TMFD students get a glimpse of fashion's history in American culture

Linda Przybyszewski and Dr. Barbara Trout
Linda Przybyszewski and Dr. Barbara Trout

TMFD students get a glimpse of fashion's history in American culture

27 Apr 2015    

The Department of Textiles, Merchandising and Fashion Design (TMFD) recently gave students the opportunity to hear an untold side of the story of fashion in America—the tale of the “Dress Doctors,” a group of women in the early 20th century who advised women across the country on how to dress. Dr. Linda Przybyzszewski, Associate Professor in the Department of History at the University of Notre Dame and author of The Lost Art of Dress: The Women Who Once Made America Stylish, visited UNL to discuss her research on the Dress Doctors and speak to classes in TMFD.

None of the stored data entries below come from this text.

formula, space group, system, theory, remark, result
low-cristobalite SiO2(101) with 4.9 single silanol groups per square nanometre, -, "reaction O-H* + MoOCl4 → O-MoCl4(OH)* (addition across a double bond), A = 1.63 nm² per surface cell", r2SCAN+rVV10, -, "ΔE_ZPE of the intrinsic activation barrier (adsorbed state → TS) -0.02 eV; ZPE(TS) − ZPE(separated reactants) 0.01 eV; zero-point vibrational energy (ZPVE) correction to the adsorption energy of the reactant before it reacts 0.03 eV; zero-point correction to ΔE_rxn, from the separated reactants to the product 0.01 eV"
ZnInGaO4, R3m, "substitutional Co impurity at the Ga site (Co_Ga), charge-neutral defect with 2 unpaired electrons, ordered configuration, averaged over crystal directions", PBEsol (partly with r2SCAN force constants) + T-matrix and Boltzmann transport, "the same calculation in r2SCAN missed its lab check; leaves out scattering by the defect's spin or reorientation; the real, disordered material conducts heat much less well", critical defect concentration for a 10% drop in κL at 300 K 6.8e+20 cm⁻³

Calculated properties

Task: estimate the SCAN result for Zr3SiO8 in No. 38 (at the lattice parameters of Zr3TiO8) (remark: doubtful).
Answer: conduction-band effective mass 1.29 m0

Task: estimate the DFT-LDA result for ordered In0.4Ga0.4Al0.2N in No. 44 (+2% isotropic strain within the (001) plane).
Answer: conduction-band effective mass 0.12 m0

Task: estimate the DFT-LDA result for GeO in No. 36.
Answer: conduction-band effective mass 0.37 m0

Q: What does LDA (VWN) give for ordered PbS0.5Se0.25Te0.25 in No. 6 (+2.25% biaxial strain in (100), no Poisson relaxation)?
A: The conduction-band effective mass is 0.26 m0.

Task: estimate the GLLB-SC result for TiMoN2O2 in No. 12 (+1% isotropic strain within the (010) plane).
Answer: conduction-band effective mass 1.17 m0

Q: What does GGA-PBEsol give for 19H-SiC in P3m1 (+2.25% biaxial strain in the (11-20) plane, other dimensions held)?
A: The conduction-band effective mass is 0.41 m0.
As measured, unstrained SiC (phase not stated) has an electron mass of 0.6 m_e (mean value).

Q: What does revPBE+D3(BJ) give for PbSiBr6 in No. 5 (remark: doubtful)?
A: The conduction-band effective mass is 1.66 m0.

Task: estimate the mBJ result for Be3ZnS2Se2 in No. 156.
Answer: conduction-band effective mass 0.51 m0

A legal historian by training, Dr. Przybyszewski says she “stumbled” into the field of fashion history. While browsing through a used bookstore, Przybyszewski found a 500-page textbook on the art of dress. Amazed that such a topic could warrant such a thick text, she inspected the book further and discovered that each chapter concluded with a list of suggested titles for further reading. A hobbyist’s interest in the subject was born, and she began searching out those additional titles.

As she read through her new collection, Przybyszewski uncovered the story of the Dress Doctors. These professional women, working in the USDA, at land-grant universities and even independently, published texts and taught classes that instructed women on the art of dress. They took a democratic view of art and dress, saying that everyone deserved beauty in their lives and that clothing was the most widely available method of accessing that beauty.

“The Dress Doctors came out of this progressive era movement and there was always a spiritual side to the progressive movement,” said Przybyszewski. “And they said it very clearly, they said look, everyone deserves to have beauty in their life, and the easiest way to do that is through clothing. Because everyone has to put on clothing every morning. You may not be able to afford fine art. You don’t have a sculpture in your apartment, you may not even have a backyard with a garden, you may not have a backyard. But you have to put on clothes every day. And everyone deserves to have that kind of spiritual, you know, lift that comes to the human soul.”

The Dress Doctors taught Americans to apply five principles of art to their attire.

Concepts such as balance and line found their way into the world of the average individual. Fashion was not a frivolous thing, but a way of bringing beauty into the world every day, for every person. The Dress Doctors gave American women from all classes the ability to embrace that beauty in ways that made sense for their lives.

For students in TMFD programs, hearing Przybyszewski speak was a peek into the foundational history of their chosen field. Students are required to take History of Costume, of course, but the story of the Dress Doctors is a more intimate look at how Americans’ view of fashion has developed and evolved over the decades. Department chair Michael James says he believes that’s important for students preparing to enter the industry after graduation.

“I think it’s important for students to understand that there’s a whole history that precedes everything they’re doing in studios in coursework,” said James. “They’re so focused, I think, on the contemporary that they forget that this all comes out of a long history of development. And I think we did that, I think we showed that to them in a way they hadn’t seen before.”